_Task to complete:_ Below are some records. Print exactly the lines between the one holding "Te 5.355 0 9.068" and the one holding "Te 0 2.019 6.182", inclusive, and nothing else.

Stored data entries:

Relaxed structures: ReSTe

Films of ReSTe with (001) faces were cut to different thicknesses. Each has the bulk's composition, and bare surfaces. The in-plane lattice was held at the bulk's, and all atoms relaxed.

The (001) surface of ReSTe (F-43m), 5.1 Å film, relaxed in PBE (VASP):
12
Lattice="7.2 0 0 0 7.2 0 0 0 15.6201" pbc="T T F"
Te 0 2.048 6.119
Te 0 5.152 6.119
S 3.6 1.782 6.484
S 3.6 5.418 6.484
Re 2.183 3.6 6.857
Re 5.017 3.6 6.857
Re 3.6 2.183 8.763
Re 3.6 5.017 8.763
S 1.782 3.6 9.136
S 5.418 3.6 9.136
Te 2.048 0 9.501
Te 5.152 0 9.501

The (001) surface of ReSTe (F-43m), 10.2 Å film, relaxed in PBE (VASP):
24
Lattice="7.2 0 0 0 7.2 0 0 0 20.701" pbc="T T F"
Te 0 2.038 6.219
Te 0 5.162 6.219
S 3.6 1.794 6.481
S 3.6 5.406 6.481
Re 2.182 3.6 6.915
Re 5.018 3.6 6.915
Re 3.6 2.19 8.834
Re 3.6 5.01 8.834
Te 1.845 0 9.068
Te 5.355 0 9.068
S 1.75 3.6 9.162
S 5.45 3.6 9.162
S 0 1.85 11.539
S 0 5.35 11.539
Te 3.6 1.755 11.633
Te 3.6 5.445 11.633
Re 1.41 0 11.867
Re 5.79 0 11.867
Re 0 1.418 13.786
Re 0 5.782 13.786
S 1.806 0 14.22
S 5.394 0 14.22
Te 1.562 3.6 14.482
Te 5.638 3.6 14.482

The (001) surface of ReSTe (F-43m), 15.2 Å film, relaxed in PBE (VASP):
36
Lattice="7.2 0 0 0 7.2 0 0 0 25.782" pbc="T T F"
Te 0 2.019 6.182
Te 0 5.18 6.182
S 3.6 1.789 6.469
S 3.6 5.411 6.469
Re 2.181 3.6 6.886
Re 5.019 3.6 6.886
Re 3.6 2.188 8.819
Re 3.6 5.012 8.819
Te 1.833 0 9.097
Te 5.367 0 9.097
S 1.751 3.6 9.131
S 5.449 3.6 9.131
Te 3.6 1.749 11.612
S 0 1.85 11.57
S 0 5.35 11.57
Te 3.6 5.451 11.612
Re 1.403 0 11.906
Re 5.797 0 11.906
Re 0 1.403 13.876
Re 0 5.797 13.876
S 1.85 0 14.211
S 5.35 0 14.211
Te 1.749 3.6 14.17
Te 5.451 3.6 14.17
Te 0 1.833 16.685
S 3.6 1.751 16.651
Te 0 5.367 16.685
S 3.6 5.449 16.651
Re 2.188 3.6 16.963
Re 5.012 3.6 16.963
Re 3.6 2.181 18.896
Re 3.6 5.019 18.896
S 1.789 3.6 19.313
S 5.411 3.6 19.313
Te 2.019 0 19.6
Te 5.18 0 19.6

_Problem solution:_
Te 5.355 0 9.068
S 1.75 3.6 9.162
S 5.45 3.6 9.162
S 0 1.85 11.539
S 0 5.35 11.539
Te 3.6 1.755 11.633
Te 3.6 5.445 11.633
Re 1.41 0 11.867
Re 5.79 0 11.867
Re 0 1.418 13.786
Re 0 5.782 13.786
S 1.806 0 14.22
S 5.394 0 14.22
Te 1.562 3.6 14.482
Te 5.638 3.6 14.482

The (001) surface of ReSTe (F-43m), 15.2 Å film, relaxed in PBE (VASP):
36
Lattice="7.2 0 0 0 7.2 0 0 0 25.782" pbc="T T F"
Te 0 2.019 6.182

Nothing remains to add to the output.